Not sure if this is the right place to post this, so mods feel free to move it if there is a more appropriate home for this thread...
I will start off by saying that I have zero programming know-how. As Neytiri would say, I'm like a baby, making noise, don't know what to do.
Avatar You're Like a Baby - YouTube
Anyway, I have several large text files containing twitter data. Here is a small excerpt of the data to illustrate the format it is in:
Code:
epaulnet: Nanaimo Daily News: #Qaddafi backed efforts against al-#Qaeda: DND reports http://t.co/iTVFkqh #Libya
04/23/2011 retweet
omar_chaaban: http://bit.ly/gBFpNo Protesters arrested at Libyan Embassy #Libya #Canada
04/05/2011 retweet
kyleharrietha: The #ICC has evidence Gadhafi's gov't planned to put down protests by killing civilians - http://bit.ly/gIQCZk #Libya
04/05/2011 retweet
epaulnet: The Canadian Press: 16 #journalists, including one Canadian, are missing or detained in #Libya http://t.co/KtVIlTg #Canada #CPJ #NATO #War
04/26/2011 retweet
jdalrymple: Apparently the Canadian air force is now doing flyovers in Libya. Canada has a plane?
04/07/2011 5 retweet
nedhamson: Canada mulls call for more jets for Libya campaign http://ff.im/-BaJjf
04/14/2011 retweet
vancouversun: Canada must wait to hear costs of Libya war http://bit.ly/hydYMu
04/07/2011 3 retweet
gpollowitz: Trump in a nutshell: America sucks now, Bush is the worst president ever, Obama is the worst president ever, invade Libya, Canada's HC 4 all
04/18/2011 retweet
vancouversun: Canada mulls call for more jets for Libya campaign http://bit.ly/hUsJGu
04/14/2011 retweet
weddady: Kaddafi's pr strategy..to give speeches at 3AM.. was he trying to compete for ratings... in the US & Canada? #Libya
04/29/2011 10 retweet
newsmanly: Canada should not be in Libya - Windsor Star http://dlvr.it/P5d70
04/20/2011 retweet
I'd like to convert this data into csv format so that I can import it into SPSS (or Excel if need be) - but I have no idea how to do that. In total, I have around 70,000-ish records, hence the need for an automated process. In the end, the SPSS data fields I would like to end up with are:
Author - defined as everything preceding the first colon on the first line of each record.

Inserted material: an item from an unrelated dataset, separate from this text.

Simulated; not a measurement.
{"material": "amorphous SiO₂/largely crystalline HfO₂ with an oxide layer of 75% Rb and 25% Ti", "family": "dipole layers between amorphous silica and largely crystalline hafnia", "design": {"dopant": "Ti", "codopant": "Rb", "share": 75}, "added_cations_1e14_per_cm2": {"Rb": 5.44, "Ti": 1.81}, "method": "Learned potentials made this structure. NEP89 quenched the two films, and PET-MAD relaxed them, and then, with every mass set to 25 u, melted the middle of the stack at 5000 K, held it at 3200 K for 4.5 ps, cooled it to 1400 K in 9 ps and then to 100 K, and relaxed it. r²SCAN at 500 eV (PAW, Γ point, dipole correction) then relaxed it for up to 12 steps, towards 0.12 eV/Å. Atoms tagged 0 stayed where the potentials put them, and those tagged 2 moved as one body. The undoped stacks' and crystalline oxides' values were calculated beforehand in the DFT code, with the same PAW files. A threshold shift is the vacuum step of a blank, which is the same stack with a layer of HfO₂, less this stack's.", "check_against_measurements": "This method missed its check: for six elements, differences between mean shifts were 0.32 V off, where 0.25 was allowed and predicting no change gives 0.44. That supports a large change's direction, and not its size. The other quantities are unchecked. No measured shift was compared for Rb. Measured with Ti alone, in other stacks: about +0.25 V for 1 nm of its oxide (Maeng et al., Applied Physics Letters 96, 082905, 2010).", "limits": "There is no silicon channel, gate metal or fixed charge, and the layer was put at the interface by hand. The potentials have no explicit long-range electrostatics. PET-MAD's energies favour large dipoles more than r²SCAN's do, so it probably exaggerates differences between layers. The slab's free faces can set its gap. The melt's height is fixed by an assumed volume for each oxide, which the added thickness mostly repeats.", "note": "This is one small glass. Its step scatters from glass to glass by 0.6 to 1.2 V, depending on the layer, so only the mean of many is a prediction. A state's shares are as the DFT code divides it among the atoms, and another division would give other shares.", "zero_of_the_shifts": "The blank only adds HfO₂ to HfO₂, which should shift nothing, yet its vacuum step lies 0.26 ± 0.05 V from that of the stack with no layer, for an unknown cause. So the zero of these shifts is unsure by about that much, and those from the blank were mostly more negative than the measured ones.", "threshold_shift_of_all_cells_V": {"mean": -1.564, "standard_error": 0.106, "cells": 126, "mean_from_the_stack_with_no_layer": -1.302}, "r2SCAN": {"vacuum_step_hafnia_less_silica_eV": 0.42, "slab_gap_eV": 3.857, "highest_filled_state_shares": {"O": 0.95, "Si": 0.0, "Hf": 0.05, "Rb": 0.0, "Ti": 0.0}, "lowest_empty_state_shares": {"O": 0.69, "Si": 0.27, "Hf": 0.01, "Rb": 0.03, "Ti": 0.0}, "threshold_shift_V": -1.696, "largest_force_left_eV_per_angstrom": 0.114, "dopants": {"Rb": {"effective_coordination_number": 6.04, "oxygen_bond_angstrom": 2.908, "share_of_its_oxygens_on_Si": 0.59, "share_of_its_oxygens_on_Hf": 0.38}, "Ti": {"effective_coordination_number": 3.85, "oxygen_bond_angstrom": 1.809, "share_of_its_oxygens_on_Si": 0.12, "share_of_its_oxygens_on_Hf": 0.75}}, "Si_O_Si_bridges": 46, "oxygens_on_one_Si": 4, "O_O_bonds": 0}, "structure_from_the_learned_potentials": {"cell_angstrom": [10.5, 10.5, 29.0], "elements": "O O O O O O Si O Si Si Si O O O O O Si Si Si O O O O O O Si Si Si O O O Si O O O O Si O O O O Si O O O O Si Si O O Si Si O O Si O O O O O Si Si Si Si O O O Si O O O Si O O Hf O O Hf Hf Hf O O O Hf O O O O Hf O O O Hf O O Hf O O O O Hf O Hf O O Hf O O O O O O Hf Hf Hf O Hf Hf O O O Hf Hf O Hf O O O Hf O Hf O O O O O O O O Hf Hf O O Hf Rb Rb O O Rb O Ti Ti O Rb Rb O Rb O O", "tags": "010001100100101110101101100111011110100001101111011100001100000110101010222211121121122122122121222111221222211122111111122211121211212121222211111111111111111", "positions_angstrom": [[2.609, 7.785, 8.101], [8.25, 2.885, 10.365], [5.663, 5.964, 8.318], [4.306, 8.141, 6.153], [8.296, 1.01, 5.99], [7.887, 7.468, 12.434], [8.878, 1.755, 11.396], [8.242, 5.737, 7.313], [5.286, 4.387, 8.252], [9.358, 3.947, 10.974], [10.488, 8.053, 6.267], [6.395, 3.799, 7.242], [2.538, 2.205, 11.806], [2.153, 3.563, 5.533], [5.31, 3.974, 9.797], [1.133, 9.678, 9.392], [2.684, 3.78, 11.458], [8.825, 5.439, 5.827], [1.296, 8.121, 8.938], [3.838, 4.085, 7.59], [4.15, 1.0, 9.853], [3.87, 6.234, 10.668], [0.274, 1.742, 5.823], [5.065, 1.291, 12.22], [6.278, 9.631, 13.145], [6.728, 1.001, 6.32], [0.624, 3.317, 6.067], [2.05, 9.173, 12.997], [7.636, 6.817, 9.696], [9.876, 0.763, 10.596], [6.477, 1.127, 7.948], [5.501, 0.367, 9.116], [1.841, 5.118, 11.988], [6.431, 10.434, 10.398], [4.168, 4.101, 12.054], [6.797, 8.0, 7.337], [1.169, 3.412, 9.093], [1.538, 8.068, 5.749], [9.853, 0.628, 8.017], [2.889, 5.972, 6.078], [6.051, 10.086, 5.896], [2.42, 6.571, 11.357], [1.332, 1.808, 9.208], [4.785, 4.361, 5.173], [2.935, 10.162, 11.977], [2.52, 3.924, 9.832], [3.655, 1.014, 11.452], [0.323, 0.579, 9.293], [9.567, 6.902, 5.529], [0.045, 4.172, 9.95], [6.336, 0.237, 12.072], [7.618, 6.408, 11.333], [9.976, 4.324, 5.497], [4.895, 9.647, 8.217], [7.15, 6.618, 8.13], [6.222, 2.207, 5.336], [2.588, 7.614, 12.569], [1.349, 7.178, 10.265], [7.487, 4.775, 5.064], [0.604, 3.731, 7.621], [3.409, 4.463, 6.056], [5.507, 8.925, 6.899], [6.265, 3.812, 5.622], [4.947, 5.029, 10.986], [2.516, 9.341, 14.565], [0.049, 7.833, 7.919], [9.814, 2.885, 12.169], [2.859, 7.511, 6.517], [8.858, 5.345, 11.481], [9.984, 9.557, 5.918], [7.806, 1.021, 12.303], [9.77, 0.587, 6.41], [8.852, 3.602, 21.922], [1.859, 8.853, 21.929], [7.102, 10.266, 22.408], [3.602, 1.207, 23.936], [0.064, 4.731, 20.189], [3.734, 0.78, 18.5], [1.823, 3.225, 19.805], [5.354, 2.354, 23.51], [7.04, 7.502, 19.98], [5.498, 1.938, 18.201], [3.607, 8.898, 23.887], [10.446, 0.734, 18.478], [3.665, 2.237, 19.97], [1.855, 6.131, 22.12], [7.105, 6.457, 23.932], [0.174, 7.481, 19.995], [7.104, 5.016, 22.406], [1.854, 3.603, 21.925], [8.705, 3.589, 15.283], [5.357, 3.6, 21.923], [3.603, 10.266, 22.411], [8.856, 6.999, 18.374], [8.854, 8.851, 21.926], [6.961, 6.034, 18.482], [0.105, 6.457, 23.934], [5.352, 0.879, 22.122], [7.104, 1.208, 23.932], [5.239, 4.659, 18.265], [0.191, 5.975, 18.494], [3.62, 4.728, 20.322], [8.853, 2.354, 23.507], [3.605, 3.649, 23.881], [3.588, 7.434, 20.151], [1.856, 7.602, 23.512], [1.854, 0.881, 22.121], [0.103, 1.209, 23.934], [3.606, 6.455, 23.932], [1.798, 1.691, 18.415], [10.421, 5.709, 16.435], [5.441, 9.95, 18.301], [0.104, 10.268, 22.41], [3.604, 5.016, 22.406], [8.864, 8.483, 19.778], [8.739, 9.854, 18.294], [5.386, 3.344, 19.789], [3.587, 5.94, 18.734], [7.082, 4.757, 20.202], [3.588, 10.013, 20.225], [1.943, 4.549, 18.298], [5.355, 7.603, 23.508], [1.854, 2.354, 23.51], [0.103, 8.899, 23.885], [5.314, 8.586, 19.79], [3.361, 0.941, 16.4], [7.112, 2.186, 20.145], [8.854, 0.878, 22.119], [1.91, 8.568, 19.757], [5.352, 8.851, 21.923], [7.104, 0.694, 18.745], [7.091, 9.984, 20.329], [5.355, 6.128, 22.117], [0.219, 9.988, 20.093], [7.101, 8.9, 23.882], [0.01, 2.2, 20.015], [7.104, 3.65, 23.884], [2.352, 9.609, 17.984], [0.101, 3.65, 23.881], [0.104, 5.018, 22.407], [8.855, 7.603, 23.511], [8.855, 6.13, 22.12], [8.742, 4.493, 18.181], [8.824, 3.314, 19.812], [9.219, 8.81, 10.752], [8.831, 9.956, 14.554], [0.486, 9.229, 12.855], [6.246, 5.611, 11.668], [5.571, 7.443, 14.293], [1.921, 7.068, 18.251], [2.143, 10.18, 16.206], [8.748, 4.924, 16.34], [8.767, 1.857, 18.214], [1.039, 3.075, 15.68], [5.859, 3.05, 15.585], [5.214, 7.162, 18.24], [10.31, 6.555, 13.7], [0.469, 0.338, 16.438], [7.167, 5.863, 16.419]]}, "structure_after_r2SCAN": {"cell_angstrom": [10.5, 10.5, 29.0], "elements": "O O O O O O Si O Si Si Si O O O O O Si Si Si O O O O O O Si Si Si O O O Si O O O O Si O O O O Si O O O O Si Si O O Si Si O O Si O O O O O Si Si Si Si O O O Si O O O Si O O Hf O O Hf Hf Hf O O O Hf O O O O Hf O O O Hf O O Hf O O O O Hf O Hf O O Hf O O O O O O Hf Hf Hf O Hf Hf O O O Hf Hf O Hf O O O Hf O Hf O O O O O O O O Hf Hf O O Hf Rb Rb O O Rb O Ti Ti O Rb Rb O Rb O O", "tags": "010001100100101110101101100111011110100001101111011100001100000110101010222211121121122122122121222111221222211122111111122211121211212121222211111111111111111", "positions_angstrom": [[2.609, 7.785, 8.101], [8.13, 2.812, 10.535], [5.663, 5.964, 8.318], [4.306, 8.141, 6.153], [8.296, 1.01, 5.99], [8.076, 7.654, 12.191], [8.845, 1.66, 11.495], [8.242, 5.737, 7.313], [5.286, 4.387, 8.252], [9.272, 3.862, 11.081], [10.488, 8.053, 6.267], [6.395, 3.799, 7.242], [2.565, 2.278, 11.76], [2.153, 3.563, 5.533], [5.342, 4.005, 9.803], [1.14, 9.683, 9.332], [2.704, 3.849, 11.416], [8.825, 5.439, 5.827], [1.287, 8.121, 8.934], [3.838, 4.085, 7.59], [4.169, 1.153, 9.744], [3.872, 6.236, 10.578], [0.274, 1.742, 5.823], [5.063, 1.329, 12.147], [5.986, 9.525, 13.032], [6.728, 1.001, 6.32], [0.624, 3.317, 6.067], [1.883, 9.263, 12.552], [7.691, 6.734, 9.65], [9.888, 0.833, 10.574], [6.477, 1.127, 7.948], [5.473, 0.4, 9.083], [1.865, 5.166, 11.967], [6.347, 10.407, 10.363], [4.188, 4.169, 12.025], [6.797, 8.0, 7.337], [1.118, 3.392, 9.11], [1.538, 8.068, 5.749], [9.853, 0.628, 8.017], [2.889, 5.972, 6.078], [6.051, 10.086, 5.896], [2.428, 6.584, 11.255], [1.377, 1.795, 9.168], [4.785, 4.361, 5.173], [2.931, 10.228, 11.7], [2.46, 3.986, 9.802], [3.666, 1.104, 11.336], [0.341, 0.589, 9.303], [9.567, 6.902, 5.529], [-0.06, 4.008, 10.001], [6.254, 0.168, 12.036], [7.683, 6.449, 11.312], [9.976, 4.324, 5.497], [4.895, 9.647, 8.217], [7.15, 6.618, 8.13], [6.222, 2.207, 5.336], [2.582, 7.719, 12.369], [1.313, 7.089, 10.174], [7.487, 4.775, 5.064], [0.604, 3.731, 7.621], [3.409, 4.463, 6.056], [5.507, 8.925, 6.899], [6.265, 3.812, 5.622], [4.994, 5.1, 10.972], [2.058, 9.456, 14.161], [0.049, 7.833, 7.919], [9.762, 2.807, 12.272], [2.859, 7.511, 6.517], [8.822, 5.294, 11.54], [9.984, 9.557, 5.918], [7.788, 0.789, 12.301], [9.77, 0.587, 6.41], [8.134, 3.87, 21.166], [1.141, 9.121, 21.173], [6.384, 10.535, 21.651], [2.884, 1.475, 23.18], [-0.679, 5.004, 19.411], [3.045, 1.09, 17.786], [1.097, 3.503, 19.061], [4.636, 2.622, 22.754], [6.327, 7.776, 19.214], [4.788, 2.236, 17.465], [2.89, 9.166, 23.131], [9.707, 1.031, 17.759], [2.95, 2.528, 19.234], [1.137, 6.399, 21.363], [6.387, 6.726, 23.175], [-0.536, 7.751, 19.258], [6.386, 5.285, 21.65], [1.137, 3.872, 21.169], [7.9, 3.921, 14.489], [4.639, 3.868, 21.167], [2.885, 10.534, 21.655], [8.161, 7.322, 17.596], [8.136, 9.119, 21.169], [6.253, 6.316, 17.749], [-0.612, 6.726, 23.178], [4.635, 1.148, 21.366], [6.386, 1.476, 23.176], [4.525, 4.964, 17.521], [-0.515, 6.268, 17.76], [2.898, 5.001, 19.565], [8.135, 2.623, 22.751], [2.887, 3.917, 23.125], [2.87, 7.706, 19.404], [1.138, 7.87, 22.755], [1.136, 1.149, 21.365], [-0.614, 1.477, 23.178], [2.888, 6.724, 23.176], [1.078, 1.956, 17.702], [9.688, 5.964, 15.727], [4.738, 10.235, 17.535], [-0.614, 10.536, 21.654], [2.886, 5.285, 21.65], [8.152, 8.769, 19.032], [8.022, 10.141, 17.542], [4.672, 3.638, 19.045], [2.866, 6.222, 17.997], [6.365, 5.034, 19.457], [2.89, 10.289, 19.477], [1.223, 4.832, 17.55], [4.637, 7.871, 22.751], [1.136, 2.622, 22.753], [-0.615, 9.167, 23.129], [4.599, 8.873, 19.037], [2.66, 1.297, 15.692], [6.393, 2.462, 19.412], [8.136, 1.146, 21.363], [1.197, 8.841, 19.028], [4.634, 9.12, 21.167], [6.388, 0.994, 18.006], [6.376, 10.251, 19.565], [4.637, 6.397, 21.361], [-0.5, 10.257, 19.338], [6.384, 9.168, 23.126], [-0.726, 2.486, 19.272], [6.386, 3.919, 23.128], [1.703, 9.889, 17.271], [-0.617, 3.918, 23.125], [-0.614, 5.286, 21.651], [8.137, 7.871, 22.754], [8.137, 6.398, 21.364], [7.922, 4.787, 17.407], [8.087, 3.607, 19.054], [8.782, 9.046, 10.162], [8.176, 9.194, 14.666], [0.39, 9.262, 12.119], [6.259, 5.75, 11.645], [4.525, 8.047, 14.675], [1.201, 7.366, 17.481], [1.45, 10.514, 15.572], [7.982, 5.232, 15.565], [8.039, 2.16, 17.461], [0.317, 3.326, 14.988], [5.156, 3.162, 14.754], [4.484, 7.466, 17.478], [10.413, 6.85, 13.346], [-0.261, 0.591, 15.745], [6.454, 6.25, 15.684]]}, "run_times": ["melt and quench of 2 cells with the learned potential PET-MAD, 64 runs (159 atoms): 2,963 to 5,869 s each on 4 vCPUs (AMD EPYC, Intel Xeon).", "r²SCAN relaxation, 126 runs (159 atoms): 98 to 1,283 s each on 16 vCPUs (AMD EPYC, Intel Xeon).", "HSE06 single point, 4 runs (159 atoms): 597 to 708 s each on 16 vCPUs (AMD EPYC)."]}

Content - defined as everything following the first colon on the first line of each record.
Date - defined as the XX/XX/XXXX content on the second line of each record.
Retweets - defined as the number following date but before the word "retweet" (NB: when 0, this number is absent from the record).
Links - defined as any and all urls appearing in the "Content" field
Link# - the number of urls appearing in the "Content" field
Can it be done? Can anybody help point me in the right direction? Any guidance would be much appreciated! If I can offer anything in exchange for your help, please let me know. Thanks!
edit - Source txt data is encoded in UTF-8, by the way.